We really can’t justify cable at my house. We only watch one or two broadcast shows, Scrubs and maybe one other (and we tape those and skim through the commercials). Our children have only rarely seen any broadcast shows live. When they do, they are mesmerized by (and I am aghast at) the commercials. We do watch a tiny bit of TV but, for my family, TV is something you consciously attend to or you turn it OFF. We treat the TV set like we treat people! We force ourselves to stand up and turn it off when were not really watching it. That’s where so many people lose so much time “watching” TV—they let the set keep yapping at them. I know how that goes, because I’ve been there before.
We bought the cheapest Netflix subscription ($14/month) for movies, mostly for our kids. We’ve bought a few DVD sets of TV shows from years past, including Allie McBeal, Star Trek Voyager and Combat! (the latter being a show from the 60’s that I really do enjoy—it’s the series starring Vic Morrow).
We can now watch many cable shows online. My kids and I really enjoy watching Cartoon Network’s “Courage the Dog” http://www.cartoonnetwork.com/video/index.html online –I’d never heard of that show until a couple months ago. It’s delightful and macabre. Once in a while I watch some highlights to Jon Stewart and Stephen Colbert online.
There’s really no need for cable. We aren’t interested in sports, the local “news” has no news, and Scrubs is in its last season.
I’m not totally weaned of TV, but I’m fairly close. The more I stay away, the less I miss it. It’s not like “Absence makes the heart grow fonder.” Rather, it’s “Out of sight, out of mind.”
I'm going through withdrawal on my new TV diet. I am trying something new: Not cold turkey.
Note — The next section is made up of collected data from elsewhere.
DFT results

[rev-vdW-DF2] substitutional F at the Co site 3.0 Å below the Co/Si-terminated CoSi(100) surface, structural relaxation displaces fluorine from the site (remark: this method missed its lab check on pure metals; the clean slab may be magnetic): formation energy of substitutional F on the Co site, with μ_F from gas-phase HF − ½ H2 and μ_Co from ferromagnetic bulk Co = 3.13 eV
[HSE06 on r²SCAN geometries] a-InGaZnO (In:Ga:Zn = 1:2:1), O atom (bonded to 1 In, 1 Ga and 1 Zn; 3.78 Å from the defect) at an O vacancy holding one H (charge +1; as H on metal; the missing O was bonded to 3 Ga; nearest metals Ga at 1.9 Å, Ga at 2.3 Å, Ga at 2.3 Å, Zn at 2.5 Å and Ga at 3.4 Å) (remark: such values missed their lab check; a learned potential made the glass): ¹⁷O quadrupolar coupling constant C_Q = 6.11 MHz
[r²SCAN+rVV10] α-cristobalite SiO2(101) slab terminated by 4.9 single Si–OH groups per nm² of surface, etch step (*O)2SnF2 + HF(g) + H2O(g) → (*O)SnF3···*OH + H2O(g) (HF adding across the Sn-O back bond, with H2O as the proton's relay; once the site has reacted with 1 HF; Sn in place of the reacting Si atom; the site also has a dative bond to *OH), lateral cell size: 1.63 nm² (remark: not checked against measurements; the product is barely a minimum): ΔE (separated reactants → adsorbed products) = -1.51 eV, energy required to desorb the volatile reaction product = 0.62 eV
[rev-vdW-DF2] surface reaction CH2(ads) + O(ads) → CH(ads) + OH(ads) on Mo(321) (remark: this method missed its lab check): E_act vs. separately adsorbed reactants = 0.95 eV
[r²SCAN on HSE06 geometries] beta-Ga2O3 (C2/m), Ni on Ga's site, charge 0, spin 1/2, on the Ga site with 6 O at a mean 2.00 Å, about C1 symmetry, nucleus: O with 3 Ga at 1.88 to 2.13 Å and 1 Ni at 1.89 Å, 1.89 Å from the atom with the most spin (remark: the sign means little, as η is near 1): eQV_zz/h at the ¹⁷O nucleus = -3.43 MHz
[harmonic transition-state theory on rev-vdW-DF2] the reaction Al(N(CH3)2)3F* → Al(N(CH3)2)3* + F* on Al-terminated Al3Ti(110) (remark: this method missed its lab check on barriers): log₁₀ of the forward rate constant kf (s⁻¹) at 200 °C = 8.1, log₁₀ of the forward rate constant kf (s⁻¹) at 300 °C = 9.1, log₁₀ of the forward rate constant kf (s⁻¹) at 400 °C = 9.8, log10 of the reverse rate constant in s⁻¹ at 300 °C, per site at unit coverages = 7.9
[HSE06 on r²SCAN geometries] amorphous ternary oxide containing indium and zinc in a mole ratio of 2 to 1, Zn atom (bonded to 5 O; 2.64 Å from the defect) at interstitial H (charge +1; as a hydroxyl; nearest metals Zn at 2.3 Å, In at 2.6 Å, In at 2.6 Å, Zn at 2.6 Å and In at 2.9 Å) (remark: such values missed their lab check; a learned potential made the glass; the sign means little, as η is near 1): ⁶⁷Zn NQCC (C_Q) = -4.6 MHz
[ωB97M-V//ωB97X-D3(BJ)] gas-phase DEA reaction CH3CHF2 + e⁻ → CHF2CH2 + H⁻, parent molecule: 1,1-difluoroethane (remark: not checked against measurements): thermochemical threshold Eth(0 K) = 3.68 eV
[HSE06 on r²SCAN geometries] low-density a-InGaZnO4 model with ρ = 4.75 g·cm⁻³, In atom (neighbours O at 2.07, 2.08, 2.15, 2.18 and 2.36 Å; nearest metal Zn at 3.04 Å; 2.5 Å from the defect) at an O vacancy (charge +1; the missing O was bonded to 2 In and 1 Zn; nearest metals In at 2.0 Å, In at 2.5 Å, Zn at 2.7 Å, Ga at 3.3 Å and In at 3.6 Å) (remark: a learned potential made the glass; this form is never the stable one in HSE06): s-projected atomic spin population (PAW sphere) = 0.001 electrons, on-site p spin magnetisation within the PAW radius = 0.000 electrons, d-orbital spin population in the atom's PAW sphere = 0.001 electrons
[r²SCAN+rVV10//rev-vdW-DF2] adsorbed CH3CH on Cu(111) (remark: the same calculation in rev-vdW-DF2 missed its lab check): ΔEf [CH4(g)/H2(g) reference] = 2.46 eV
[r2SCAN meta-GGA] F on O's site in amorphous In-Ga oxide (In:Ga = 1:1), at an O site originally bonded to Ga at 1.84 Å, Ga at 1.86 Å, In at 2.08 Å, Fermi level at the conduction band minimum, against ½F2 and ½O2 (remark: a learned potential made the glass; not checked against measurements; one site in one model; includes a lasting rearrangement of the glass): formation energy in charge state -1 = 1.88 eV
[TASK on r²SCAN geometries] heavily thallium-doped SiGe (F-43m, 1.5×10²¹ dopant atoms/cm³ on 6.25% of the silicon sites), chemically ordered alloy, periodic neutral impurities, r2SCAN lattice of the undoped host, spin-orbit coupling neglected (remark: the same calculation in HSE06 missed its lab check): computed Eg(doped) − Eg(undoped), taken between host-like band edges = -0.244 eV
[rev-vdW-DF2//r²SCAN+rVV10] GeCl4 adsorbed on OH-terminated amorphous HfO2 (6.7 OH nm⁻²), coverage 0.84 per nm², reacted: split into GeCl3 (on O) and Cl (on Hf), 1 Ge-Cl bond opened (remark: not checked against measurements; one small patch, and a learned potential made the glass; other products may be lower): adsorption energy with surface reaction, referenced to the gas-phase molecule (exothermic negative) = -1.30 eV
[RPBE//rev-vdW-DF2] reaction CoCp(CO)2* + H* → Co(CO)2* + CpH* on Al/Co-terminated CoAl(110) (remark: the program warned about an electronic state; only an estimate, as no saddle converged): E_act vs. separately adsorbed reactants = 1.43 eV
[HSE06 hybrid DFT] a-HfO2/a-InGaZn4O7 stack, O atom (bonded to 1 Zn at 1.95 Å and 2 Hf at 2.05 to 2.16 Å; 4.1 Å from the defect's centre; at the interface) at an O vacancy with added 2 H (charge +4; 1.2 Å into the amorphous InGaZn4O7 from the interface) in a stack (remark: one small model of the interface; includes a wider rearrangement of the stack; the passivant doesn't stay bonded at the defect): IAO-derived net atomic charge q(O) in the ground state = -0.98 e
[RPBE//rev-vdW-DF2] the reaction TiCpCl3* + AlCl2* → TiCpCl2* + AlCl3* on Al-terminated γ-TiAl(110) (remark: may include the slab's own magnetism; the program warned about an electronic state; the saddle is only one stage's, and another may be higher; a lower minimum lies just before the saddle; DFT didn't follow the whole path): E_act vs. separately adsorbed reactants = 0.33 eV
[r2SCAN meta-GGA] alpha-alumina (R-3c, #167), P substituting for Al (PAl), charge 0, C3 symmetry, atom: the defect's P, with 3 O as neighbours: Einstein wavenumber ν̃_E in the stiffest direction with the remaining atoms held fixed = 463 1/cm, Einstein-oscillator wavenumber ν̃_E for one atom vibrating along its second-stiffest axis in an otherwise rigid lattice = 451 1/cm, lowest principal Einstein frequency of the atom with the rest of the lattice held fixed = 451 1/cm, highest local vibrational mode (LVM) frequency with only this atom allowed to move (80-site supercell, single-k-point sampling) = 461 1/cm
[r2SCAN meta-GGA] Al (Fm-3m), in tension along [111], other stresses relaxed: stored elastic energy at 1% elongation = 0.6 meV/atom, stored elastic energy at 2.5% elongation = 3.6 meV/atom, stored elastic energy at 5% elongation = 13.4 meV/atom, stored elastic energy at 7.5% elongation = 28.4 meV/atom, stored elastic energy at 10% elongation = 47.6 meV/atom, stored elastic energy at 12.5% elongation = 70.2 meV/atom
[LAK on r²SCAN geometries] amorphous In-Ga-Zn oxide (In:Ga:Zn = 2:1:1), O atom (bonded to 2 In and 1 Ga; 3.94 Å from the defect) at interstitial H (charge +1; as a hydroxyl; nearest metals Zn at 2.5 Å, In at 2.6 Å, In at 2.7 Å, In at 2.9 Å and In at 3.2 Å) (remark: such values missed their lab check; a learned potential made the glass): ¹⁷O quadrupolar coupling constant C_Q = 4.21 MHz
[ωB97M-V//PBE0-D3(BJ)] gas-phase reaction Sn(OMe)4 → Sn(OMe)3 + OMe (remark: not checked against measurements): DH_298 (bond dissociation enthalpy) = 297.2 kJ mol⁻¹, ΔGr at 298 K and 1 bar = 246 kJ mol⁻¹, ΔGr at 500 K and 1 bar = 208 kJ mol⁻¹, ΔGr at 700 K and 1 bar = 171 kJ mol⁻¹
[optB88-vdW//rev-vdW-DF2] Al(N(CH3)2)2F surface species on the Al-terminated (100) facet of RuAl (remark: the same calculation in rev-vdW-DF2 missed its lab check): energy of adsorption (negative = exothermic) = -3.48 eV, formation energy referenced to solid Al and gas-phase CH4, NH3, HF and H2 = -1.85 eV
[non-spin-polarized r²SCAN+rVV10//rev-vdW-DF2] reaction cyclo[CH(SiCl2)CHCHCHCH]* → cyclo[CH(SiCl)CHCHCHCH]* + Cl* on NiSi2(111) (remark: the same calculation in rev-vdW-DF2 missed its lab check; these minima needn't be the lowest): ETS − E_min, with min the local minimum just before the transition state = 0.978 eV, reverse activation energy relative to the adjacent product-side local minimum = 0.624 eV
[B3LYP-D4/C-PCM with no outer waters] aqueous [Zn(C4H4O5)(H2O)5], octahedral, singlet, ligand bound by 1 carboxyl O, protonated at alcohol O; ligand, in any protonation state: L-malate: highest harmonic frequency = 3828 1/cm
[rev-vdW-DF2//r²SCAN+rVV10] amorphous MoO3 with 4.1 OH per nm² (a model of molybdenum's native oxide), reaction O-[C6H11]* + MoO2Cl2 → O-MoOCl2(O[C6H11])* at a full inhibitor layer of 3-hexyne (bound by hexyne + H* → C6H11*; 2.7 per nm²), 1.46 nm² cell (remark: not checked against measurements; one patch of a glass that a learned potential made): transition-state energy referenced to the reactants at infinite separation = 0.74 eV, ΔE‡ (from the adsorbed state) = 1.30 eV, reaction energy from the separated reactants to the adsorbed products = -0.64 eV
[LAK on r²SCAN geometries] amorphous ternary oxide containing indium and zinc in a mole ratio of 1 to 1, O atom (bonded to 2 In and 1 Zn; 1.67 Å from the defect) at interstitial H (charge -1; as a hydroxyl; nearest metals Zn at 2.5 Å, Zn at 2.5 Å, Zn at 2.6 Å, In at 2.6 Å and In at 2.6 Å) (remark: such values missed their lab check; a learned potential made the glass; metals trap two of the electrons, and in HSE06 such forms are almost never as stable as charge +1): ¹⁷O quadrupolar coupling constant C_Q = 3.68 MHz
[HSE06 ΔSCF on r²SCAN+rVV10 geometries] β-Si3N4(0001) (6.0 NH2/nm², 6.0 NH/nm²), surface N atom (bonded to 2 H and Si, and to B of the adsorbate; donating an H bond to N; level with the adsorbate-free surface's top heavy atom) beside intact adsorbed BMe3, areal coverage of 0.67 per square nanometer (remark: its lab check passed, but had no case like this): N 1s core-level binding energy (CLBE, from the surface's pre-adsorption vacuum level, aligned to one measured peak) = 402.82 eV, N 1s chemical shift referenced to the substrate's own N 1s line = 2.39 eV
[ωB97M-V//ωB97X-D3(BJ)] gas-phase dissociation GeMe3(dmae)⁺ → GeMe2(dmae) + CH3⁺, dmae: 2-dimethylaminoethoxo (remark: not checked against measurements): dissociation energy D_0 = 5.86 eV
[r2SCAN meta-GGA] wurtzite GaN (P63mc), interstitial F next to interstitial H, charge 0, Cs symmetry, local vibrational mode: the highest of 8, mainly a stretch of N-H: harmonic vibrational frequency = 3555 1/cm, ω_harm (defect H → D) = 2590 1/cm, harmonic wavenumber after ¹⁴N → ¹⁵N isotope substitution at an N site 1.01 Å from the defect H atom = 3548 1/cm
[ωB97M-V/SMD//B3LYP-D4] the first intermediate in the aqueous cleavage of the Si-O bond of Si(OSiH3)3-OSiH3 (a cluster model of SiO2) by acid hydrolysis with H3O⁺, 3 further explicit waters, etchant at 1 mol/L, associative path; at this point: adduct: Si(central)–O(leaving) Wiberg index = 0.70, q_IAO(central Si) = 1.87 e, charge of the departing O atom in the intrinsic atomic orbital basis = -1.00 e
[PW6B95-D3(BJ)//ωB97X-D3(BJ)] gas-phase ligand exchange Rh(acac)(cod) + SiH2Cl2 → Rh(cod)Cl + SiH2ClOC(CH3)(CHC(CH3)(O)), acac: acetylacetonate, cod: 1,5-cyclooctadiene (remark: not checked against measurements): heat of reaction ΔH at 298 K = 56.8 kJ mol⁻¹
[rev-vdW-DF2 on r²SCAN+rVV10 geometries] one Ca atom on free-standing graphene with a V1 defect (single C vacancy) (remark: not checked against measurements): activation energy for penetration of the sheet from the site where it lands = 5.80 eV
[RPBE + harmonic transition-state theory on rescaled rev-vdW-DF2 geometries and vibrations] diffusion of subsurface H toward the Pd(100) surface, H coverage 1.6 nm⁻², lowest-energy subsurface site (depth ≤ 2.15 Å) → lowest-energy adsorption site, no tunneling correction: log₁₀(k/s⁻¹) at 200 °C = 12.9, log₁₀(k/s⁻¹) at 300 °C = 12.9, log₁₀(k/s⁻¹) at 400 °C = 13.0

But I will only watch recorded shows that I can argue to myself have some redeeming value. A few hours a week instead of per day. Zach Braff is on my list. But I am resisting reruns. If I've seen it, I shouldn't need to see it again for a few years.
I am no longer watching hours a day. But my brain is fighting me. It wants to escape from the incessant chatter of my overactive imagination. It wants to hide from everyday frustrations, rather than doing the work of fixing them. It wants to crawl into YouTube, or my well worn collection of (Pohl) Anderson through Zelazny. From experience, it will be about a week before I feel normal without staring at the flicker box.
Every previous time I quit, it was during a change of pace: In college I did 5 years without it. I've quit a few times by going on a trip; I don't do TV while I travel, so withdrawal is masked by actual experience.
My views closely parallel Erich's — television is a huge waste of human potential. Paying for it makes it an added waste of financial potential. The most sensible strategy I've seen so far is the digital recorder — a device that records television programs while deleting the advertising.
Speaking of the advertising: advertisers have become very clever in inserting ads into programs. For example, ads back in the 1970s aired every quarter hour (i.e., one ad block in the middle of a 30-minute program); today, they air every ten minutes (i.e., two ad blocks in the middle of a 30-minute program), thus cutting program time (which is a cost to the television network) and increasing ad time (which is revenue). Also, when a network airs a major Hollywood movie (e.g., Harry Potter), they will typically load most of their ads toward the end of the program, thereby maximizing the number of eyeballs that are watching. I've seen movies on television where the first 30 minutes were nearly commercial-free (to pull in the audience), but the last 30 minutes were packed with ads.
Magazines use similar tricks; for example, loading up the right-side pages with ads, because that's where they eye naturally falls each time the reader turns the page.